## [Text for analysis]
[Start of section]

01:14
A little more on max_wal_size
30 March 2023
In a comment on my earlier post on max_wal_size
, Lukas Fittl asked a perfectly reasonable question:
Re: “The only thing it costs you is disk space; there’s no other problem with it being too large.”
Doesn’t this omit the fact that a higher
max_wal_size
leads to longer recovery times after a crash? In my experience that was the reason why you wouldn’t wantmax_wal_size
to e.g. be 100GB, since it means your database might take a while to get back up and running after crashes.
The answer is… as you might expect, tricky.
The reason is that there are two different ways a checkpoint can be started in PostgreSQL (in regular operations, that is; there’s a few more, such as manual CHECKPOINT
commands and the start of a backup using pg_start_backup
). Those are when PostgreSQL thinks it needs to checkpoint to avoid overrunning max_wal_size
(by too much), and when checkpoint_timeout
is reached. It starts a checkpoint on the first of those that it hits.
The theory behind my recommendations on checkpoint tuning is to increase max_wal_size
to the point that you are sure that it is always checkpoint_timeout
that fires rather than max_wal_size
. That in effect caps the checkpoint interval, so larger values of max_wal_size
don’t change the checkpoint behavior once it has reached the level that checkpoint_timeout
is always the reason a checkpoint starts.
But Lukas does raise a very good point: the time it takes to recover a PostgreSQL system from a crash is proportionate to the amount of WAL that it has to replay, in bytes, and that’s soft-capped by max_wal_size
. If crash recovery speed is a concern, it might make sense to not go crazy with max_wal_size
, and cap it at a lower level.
Pragmatically, crashes are not common and checkpoints are very common, so I recommend optimizing for checkpoint performance rather than recovery time… but if your system is very sensitive to recovery time, going crazy with max_wal_size
is probably not a good idea.
There is one comment.
sanar at 09:17, 3 April 2023:
Is there any chance that checkpoint is not running even after timeout.. i see this case many time.
max_wal_size=8GB
checkpoint_timeout=5min
checkpoint_completion_target=0.9

[End of section]

## [Task to complete]
According to the post on max_wal_size, what is the time needed to recover a PostgreSQL system from a crash proportionate to?

## [Data for review]
[Start of section]

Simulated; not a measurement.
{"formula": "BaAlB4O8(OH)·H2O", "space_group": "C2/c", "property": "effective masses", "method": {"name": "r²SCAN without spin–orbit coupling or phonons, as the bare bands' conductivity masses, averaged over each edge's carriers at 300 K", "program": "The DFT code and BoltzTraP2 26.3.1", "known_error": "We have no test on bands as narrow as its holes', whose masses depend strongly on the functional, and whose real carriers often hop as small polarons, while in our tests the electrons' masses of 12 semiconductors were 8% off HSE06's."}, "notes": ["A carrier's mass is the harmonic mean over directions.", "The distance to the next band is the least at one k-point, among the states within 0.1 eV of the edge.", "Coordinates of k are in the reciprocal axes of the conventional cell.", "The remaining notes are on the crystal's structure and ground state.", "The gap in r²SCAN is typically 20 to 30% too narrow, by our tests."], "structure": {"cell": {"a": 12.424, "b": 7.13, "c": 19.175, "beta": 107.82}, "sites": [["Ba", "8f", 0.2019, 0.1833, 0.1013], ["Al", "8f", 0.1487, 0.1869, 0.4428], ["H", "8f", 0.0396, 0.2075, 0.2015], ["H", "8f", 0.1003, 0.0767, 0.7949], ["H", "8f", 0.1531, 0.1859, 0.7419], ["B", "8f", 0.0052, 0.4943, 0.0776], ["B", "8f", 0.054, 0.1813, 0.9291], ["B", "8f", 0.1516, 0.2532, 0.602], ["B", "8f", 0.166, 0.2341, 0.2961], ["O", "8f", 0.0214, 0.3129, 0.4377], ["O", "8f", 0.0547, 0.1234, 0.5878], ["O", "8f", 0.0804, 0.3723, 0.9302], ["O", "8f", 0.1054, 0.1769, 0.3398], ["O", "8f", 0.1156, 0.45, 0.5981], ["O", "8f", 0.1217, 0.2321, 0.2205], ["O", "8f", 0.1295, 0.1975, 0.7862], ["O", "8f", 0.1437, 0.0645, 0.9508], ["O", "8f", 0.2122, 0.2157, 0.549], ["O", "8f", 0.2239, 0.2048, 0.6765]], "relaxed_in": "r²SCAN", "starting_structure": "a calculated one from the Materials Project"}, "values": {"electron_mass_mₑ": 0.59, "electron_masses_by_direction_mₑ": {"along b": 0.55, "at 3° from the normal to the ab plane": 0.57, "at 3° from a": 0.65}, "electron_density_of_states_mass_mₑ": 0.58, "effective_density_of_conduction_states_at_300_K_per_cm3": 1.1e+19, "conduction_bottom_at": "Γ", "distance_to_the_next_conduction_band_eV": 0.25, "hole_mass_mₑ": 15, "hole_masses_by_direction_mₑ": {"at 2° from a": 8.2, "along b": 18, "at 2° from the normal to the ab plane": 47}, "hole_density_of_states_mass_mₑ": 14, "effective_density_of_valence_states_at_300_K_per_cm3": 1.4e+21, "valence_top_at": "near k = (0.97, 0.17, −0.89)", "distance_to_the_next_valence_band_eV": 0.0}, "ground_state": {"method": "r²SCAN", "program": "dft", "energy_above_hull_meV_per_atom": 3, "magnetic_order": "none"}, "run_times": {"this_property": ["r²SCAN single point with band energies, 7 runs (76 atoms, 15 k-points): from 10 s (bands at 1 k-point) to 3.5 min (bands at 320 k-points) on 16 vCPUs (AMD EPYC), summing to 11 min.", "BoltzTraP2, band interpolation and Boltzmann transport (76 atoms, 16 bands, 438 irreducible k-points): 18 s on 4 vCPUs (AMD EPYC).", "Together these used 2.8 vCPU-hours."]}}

[End of section]
[Start of section]

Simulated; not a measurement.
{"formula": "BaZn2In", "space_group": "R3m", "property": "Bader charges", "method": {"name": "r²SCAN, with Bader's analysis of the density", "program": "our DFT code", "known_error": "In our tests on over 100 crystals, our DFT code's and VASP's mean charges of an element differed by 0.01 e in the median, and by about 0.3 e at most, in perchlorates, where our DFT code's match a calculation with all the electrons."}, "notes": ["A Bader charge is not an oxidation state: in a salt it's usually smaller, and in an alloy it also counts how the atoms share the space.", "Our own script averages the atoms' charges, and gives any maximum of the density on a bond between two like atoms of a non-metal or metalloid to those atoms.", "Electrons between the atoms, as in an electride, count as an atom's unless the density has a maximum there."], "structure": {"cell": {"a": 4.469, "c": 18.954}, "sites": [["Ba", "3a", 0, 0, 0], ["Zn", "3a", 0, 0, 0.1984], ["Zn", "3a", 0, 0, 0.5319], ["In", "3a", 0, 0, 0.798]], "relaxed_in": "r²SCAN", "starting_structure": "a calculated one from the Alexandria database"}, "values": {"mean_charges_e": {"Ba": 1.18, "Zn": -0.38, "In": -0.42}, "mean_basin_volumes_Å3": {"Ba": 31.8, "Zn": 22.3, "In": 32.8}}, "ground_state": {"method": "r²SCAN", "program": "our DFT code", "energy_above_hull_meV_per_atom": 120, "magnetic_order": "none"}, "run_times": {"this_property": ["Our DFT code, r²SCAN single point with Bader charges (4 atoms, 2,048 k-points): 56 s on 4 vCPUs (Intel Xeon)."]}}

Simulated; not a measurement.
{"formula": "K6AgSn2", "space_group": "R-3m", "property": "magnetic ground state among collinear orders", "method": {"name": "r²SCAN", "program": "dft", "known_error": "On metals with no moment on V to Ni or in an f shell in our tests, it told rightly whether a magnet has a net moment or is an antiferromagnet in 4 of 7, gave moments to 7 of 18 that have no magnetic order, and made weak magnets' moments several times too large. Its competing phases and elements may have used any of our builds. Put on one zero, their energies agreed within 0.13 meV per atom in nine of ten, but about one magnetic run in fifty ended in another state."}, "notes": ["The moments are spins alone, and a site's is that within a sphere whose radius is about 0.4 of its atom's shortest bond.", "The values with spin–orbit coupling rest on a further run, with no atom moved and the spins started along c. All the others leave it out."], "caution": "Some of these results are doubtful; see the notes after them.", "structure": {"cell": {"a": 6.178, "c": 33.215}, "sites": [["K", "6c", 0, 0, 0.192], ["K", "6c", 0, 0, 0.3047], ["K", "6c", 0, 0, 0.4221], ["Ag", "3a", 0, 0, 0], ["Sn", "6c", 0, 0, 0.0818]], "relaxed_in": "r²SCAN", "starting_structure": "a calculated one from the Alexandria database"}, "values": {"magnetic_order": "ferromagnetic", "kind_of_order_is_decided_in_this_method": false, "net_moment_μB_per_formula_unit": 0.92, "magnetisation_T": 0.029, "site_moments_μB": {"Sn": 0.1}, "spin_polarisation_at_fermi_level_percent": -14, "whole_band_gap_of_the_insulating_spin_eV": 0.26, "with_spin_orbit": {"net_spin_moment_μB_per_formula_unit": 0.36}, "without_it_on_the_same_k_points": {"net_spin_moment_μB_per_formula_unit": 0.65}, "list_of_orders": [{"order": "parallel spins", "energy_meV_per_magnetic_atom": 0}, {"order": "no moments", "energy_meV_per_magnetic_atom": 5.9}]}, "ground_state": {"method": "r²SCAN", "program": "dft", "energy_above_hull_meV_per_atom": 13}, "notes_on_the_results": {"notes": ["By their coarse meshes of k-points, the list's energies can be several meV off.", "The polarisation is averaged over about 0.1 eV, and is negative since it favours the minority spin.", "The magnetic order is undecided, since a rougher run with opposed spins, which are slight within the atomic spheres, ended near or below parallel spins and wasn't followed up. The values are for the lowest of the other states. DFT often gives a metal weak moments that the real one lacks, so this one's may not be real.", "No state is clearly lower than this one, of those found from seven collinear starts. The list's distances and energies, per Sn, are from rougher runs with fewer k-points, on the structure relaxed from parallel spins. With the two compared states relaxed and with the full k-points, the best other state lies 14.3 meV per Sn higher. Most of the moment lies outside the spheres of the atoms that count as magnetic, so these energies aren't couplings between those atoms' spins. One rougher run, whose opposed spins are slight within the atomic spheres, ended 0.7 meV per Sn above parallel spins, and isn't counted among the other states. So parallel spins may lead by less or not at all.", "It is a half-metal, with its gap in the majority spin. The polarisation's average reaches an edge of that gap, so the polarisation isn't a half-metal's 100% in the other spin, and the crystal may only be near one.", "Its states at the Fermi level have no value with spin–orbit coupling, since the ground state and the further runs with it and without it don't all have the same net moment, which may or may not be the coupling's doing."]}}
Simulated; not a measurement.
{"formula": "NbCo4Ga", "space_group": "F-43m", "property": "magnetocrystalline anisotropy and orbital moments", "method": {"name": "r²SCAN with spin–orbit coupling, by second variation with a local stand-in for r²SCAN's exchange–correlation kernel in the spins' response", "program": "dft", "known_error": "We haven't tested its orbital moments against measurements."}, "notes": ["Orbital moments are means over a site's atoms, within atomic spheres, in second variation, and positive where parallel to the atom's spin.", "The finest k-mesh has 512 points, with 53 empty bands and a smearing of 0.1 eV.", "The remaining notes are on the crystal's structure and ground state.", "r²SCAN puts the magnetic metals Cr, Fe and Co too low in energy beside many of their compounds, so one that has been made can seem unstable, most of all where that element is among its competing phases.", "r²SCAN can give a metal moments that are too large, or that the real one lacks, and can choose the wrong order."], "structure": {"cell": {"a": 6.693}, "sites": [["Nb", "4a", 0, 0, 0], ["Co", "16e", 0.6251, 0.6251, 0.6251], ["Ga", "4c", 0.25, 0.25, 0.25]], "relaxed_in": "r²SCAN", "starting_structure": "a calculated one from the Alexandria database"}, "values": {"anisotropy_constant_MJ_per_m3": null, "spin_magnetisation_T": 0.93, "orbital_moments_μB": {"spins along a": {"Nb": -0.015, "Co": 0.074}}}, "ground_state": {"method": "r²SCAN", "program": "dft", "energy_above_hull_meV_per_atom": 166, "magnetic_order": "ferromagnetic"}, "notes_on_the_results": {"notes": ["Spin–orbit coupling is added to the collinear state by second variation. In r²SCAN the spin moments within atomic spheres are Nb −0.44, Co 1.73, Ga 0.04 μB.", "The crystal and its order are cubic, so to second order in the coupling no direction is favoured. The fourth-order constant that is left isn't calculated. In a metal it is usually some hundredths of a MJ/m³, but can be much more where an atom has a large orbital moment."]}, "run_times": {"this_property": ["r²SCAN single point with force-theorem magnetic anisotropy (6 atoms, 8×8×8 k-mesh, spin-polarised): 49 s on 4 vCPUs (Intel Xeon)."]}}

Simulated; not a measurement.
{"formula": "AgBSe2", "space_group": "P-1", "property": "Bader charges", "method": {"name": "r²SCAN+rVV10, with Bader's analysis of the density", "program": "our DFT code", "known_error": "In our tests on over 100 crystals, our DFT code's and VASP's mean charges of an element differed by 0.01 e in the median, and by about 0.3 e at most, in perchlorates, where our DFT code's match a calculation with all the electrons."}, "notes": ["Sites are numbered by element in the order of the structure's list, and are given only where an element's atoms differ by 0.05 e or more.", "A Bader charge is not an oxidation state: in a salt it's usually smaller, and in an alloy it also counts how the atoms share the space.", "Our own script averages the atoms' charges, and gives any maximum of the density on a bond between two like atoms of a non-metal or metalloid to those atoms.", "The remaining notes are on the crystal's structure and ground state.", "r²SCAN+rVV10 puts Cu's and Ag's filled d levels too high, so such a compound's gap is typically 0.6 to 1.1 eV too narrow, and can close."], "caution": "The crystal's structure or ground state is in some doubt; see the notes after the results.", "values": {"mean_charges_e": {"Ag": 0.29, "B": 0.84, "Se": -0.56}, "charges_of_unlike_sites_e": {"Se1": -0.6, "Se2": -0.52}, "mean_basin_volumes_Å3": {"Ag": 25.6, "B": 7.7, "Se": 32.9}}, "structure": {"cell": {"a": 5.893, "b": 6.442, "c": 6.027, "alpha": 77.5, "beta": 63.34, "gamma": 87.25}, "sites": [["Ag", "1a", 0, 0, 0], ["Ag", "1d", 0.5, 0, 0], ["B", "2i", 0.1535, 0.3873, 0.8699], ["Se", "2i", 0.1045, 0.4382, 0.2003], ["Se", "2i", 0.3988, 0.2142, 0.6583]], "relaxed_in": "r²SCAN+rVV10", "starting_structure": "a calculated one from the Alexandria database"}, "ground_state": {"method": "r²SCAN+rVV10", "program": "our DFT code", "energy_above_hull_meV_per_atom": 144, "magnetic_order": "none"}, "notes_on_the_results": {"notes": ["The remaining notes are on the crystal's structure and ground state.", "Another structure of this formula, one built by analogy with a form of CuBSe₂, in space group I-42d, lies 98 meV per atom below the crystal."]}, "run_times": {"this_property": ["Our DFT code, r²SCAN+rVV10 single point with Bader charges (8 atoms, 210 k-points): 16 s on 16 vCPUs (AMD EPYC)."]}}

[End of section]
[Start of section]

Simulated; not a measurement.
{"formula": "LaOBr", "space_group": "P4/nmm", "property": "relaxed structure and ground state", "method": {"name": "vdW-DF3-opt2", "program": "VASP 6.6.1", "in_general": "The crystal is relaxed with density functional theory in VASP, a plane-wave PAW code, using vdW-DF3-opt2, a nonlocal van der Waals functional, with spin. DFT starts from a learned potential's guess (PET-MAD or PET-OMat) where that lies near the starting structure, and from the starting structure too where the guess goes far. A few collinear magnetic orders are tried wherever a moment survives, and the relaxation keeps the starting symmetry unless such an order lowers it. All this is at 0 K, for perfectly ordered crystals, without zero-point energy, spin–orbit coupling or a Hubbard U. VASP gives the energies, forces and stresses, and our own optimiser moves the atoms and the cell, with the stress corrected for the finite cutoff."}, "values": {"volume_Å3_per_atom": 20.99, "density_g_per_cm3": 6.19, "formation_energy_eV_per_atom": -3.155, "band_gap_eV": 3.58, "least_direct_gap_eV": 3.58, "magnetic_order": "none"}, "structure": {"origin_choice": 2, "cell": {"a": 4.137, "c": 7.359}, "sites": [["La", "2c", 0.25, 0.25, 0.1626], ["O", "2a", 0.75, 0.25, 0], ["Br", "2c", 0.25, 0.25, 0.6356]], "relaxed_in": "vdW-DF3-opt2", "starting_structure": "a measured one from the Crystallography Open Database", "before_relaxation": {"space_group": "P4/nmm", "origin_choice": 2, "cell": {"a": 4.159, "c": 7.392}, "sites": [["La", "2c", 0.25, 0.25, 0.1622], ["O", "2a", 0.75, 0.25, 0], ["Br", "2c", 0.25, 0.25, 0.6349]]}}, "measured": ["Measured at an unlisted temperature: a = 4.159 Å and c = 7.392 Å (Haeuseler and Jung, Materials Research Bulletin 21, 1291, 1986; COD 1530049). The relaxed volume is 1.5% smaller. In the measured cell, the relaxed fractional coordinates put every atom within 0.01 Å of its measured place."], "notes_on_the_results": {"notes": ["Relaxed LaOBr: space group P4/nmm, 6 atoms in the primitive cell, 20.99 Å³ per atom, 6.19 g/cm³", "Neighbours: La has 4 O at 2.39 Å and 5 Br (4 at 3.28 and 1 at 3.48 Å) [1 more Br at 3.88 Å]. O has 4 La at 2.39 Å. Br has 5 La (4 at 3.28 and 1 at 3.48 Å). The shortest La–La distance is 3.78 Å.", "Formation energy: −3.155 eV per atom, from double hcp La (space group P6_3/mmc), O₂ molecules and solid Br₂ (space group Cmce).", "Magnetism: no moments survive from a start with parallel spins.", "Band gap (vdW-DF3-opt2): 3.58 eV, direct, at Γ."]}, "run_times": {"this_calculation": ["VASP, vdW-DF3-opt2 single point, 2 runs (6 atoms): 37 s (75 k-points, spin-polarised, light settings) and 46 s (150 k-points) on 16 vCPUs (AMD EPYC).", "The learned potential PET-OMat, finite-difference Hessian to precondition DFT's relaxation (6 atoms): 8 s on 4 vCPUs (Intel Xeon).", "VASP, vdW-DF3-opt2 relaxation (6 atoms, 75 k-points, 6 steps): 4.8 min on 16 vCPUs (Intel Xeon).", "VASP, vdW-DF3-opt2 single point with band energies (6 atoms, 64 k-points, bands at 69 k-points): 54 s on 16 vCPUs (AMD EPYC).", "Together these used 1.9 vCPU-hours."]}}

[End of section]

## [Expected answer]
The amount of WAL that it has to replay, in bytes.